Canadian lawmakers pass pro-gay hate-crimes law
The Canadian parliament voted 141-110 on Wednesday to extend protections under Canada's hate-crimes law to gay men and lesbians, the Toronto Star reports. "It's been a good week for equality in Canada," said a teary-eyed Svend Robinson, Parliament's first openly gay member of parliament, outside the Commons. "I feel proud to be a Canadian." The change to the 1970 hate-crimes law was the culmination of years of lobbying by Robinson. The bill still requires senate approval. "What this bill is about, fundamentally, is sending a message to the gay bashers," he said. "It's about sending a message to those who promote hatred and violence and the death of gay men like Aaron Webster, who was beaten to death with a baseball bat in Vancouver."

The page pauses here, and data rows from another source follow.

First-principles data

At the r²SCAN+rVV10 level, monoclinic BiCu4O3 [P2/c, monoclinic] (no spin) shows an energy of formation of -0.64 eV/atom.
According to DFT-r2SCAN, orthorhombic BaCr5Fe3 [Amm2, orthorhombic] has an energy of formation of 0.29 eV/atom.
At the DFT-r2SCAN level, tetragonal CuAuCdO [P4/nmm, tetragonal] shows an energy of formation of -0.64 eV/atom.
According to DFT-r2SCAN, W4MoSi [P4/nmm] has an energy of formation of -0.12 eV/atom.
At the DFT-r2SCAN level, orthorhombic Ho4Ga2AlSi2 [Amm2, orthorhombic] shows an energy of formation of -0.78 eV/atom.
According to DFT-r2SCAN, orthorhombic P3O7 [Pnma, orthorhombic] has an energy of formation of -2.05 eV/atom.
At the DFT-r2SCAN level, ScCr2Nb3N6 [P63/mcm] shows an energy of formation of -1.35 eV/atom.
At the DFT-r2SCAN level, Y2Co2Pd [I4/mmm] shows an energy of formation of -0.20 eV/atom.
At the r²SCAN+rVV10 level, RhSiSb [P21/c] shows an energy of formation of -0.40 eV/atom.
At the DFT-r2SCAN level, triclinic SrAgNbO4 [P1, triclinic] shows an energy of formation of -2.53 eV/atom.
According to DFT-r2SCAN, monoclinic Cs5Ge2TeS6 [C2/m, monoclinic] has an energy of formation of -1.11 eV/atom.
At the r²SCAN+rVV10 level, triclinic AgSiTe2 [P-1, triclinic] shows an energy of formation of -0.08 eV/atom.
At the DFT-r2SCAN level, monoclinic Ir2O3 (iridium(III) oxide) [Pm, monoclinic] shows an energy of formation of -0.79 eV/atom.
At the DFT-r2SCAN level, monoclinic Ti5NiN [C2/m, monoclinic] shows an energy of formation of -0.70 eV/atom.
According to DFT-r2SCAN, monoclinic LiCa6Ni5N6 [P2/m, monoclinic] has an energy of formation of -0.78 eV/atom.
According to DFT-r2SCAN, tetragonal Ta3B [P42/n, tetragonal] has an energy of formation of -0.38 eV/atom.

The expanded hate-crimes law would ban the incitement of genocide or hatred against an "identifiable group," defined by color, race, religion, ethnic origin, or sexual orientation. Religious and conservative groups argued that the law threatens freedom of speech and religious freedom, suggesting it will classify parts of the Bible and portions of the Catholic catechism as hate literature. Justice Minister Martin Cauchon dismissed those concerns, saying there are enough safeguards against such prosecutions already in the Criminal Code and the Charter. He lauded the vote, saying it is "part of the government's position to protect sexual orientation. Tonight this is exactly what we did. We're talking about minorities. We offer them a much better protection as regards hate propaganda."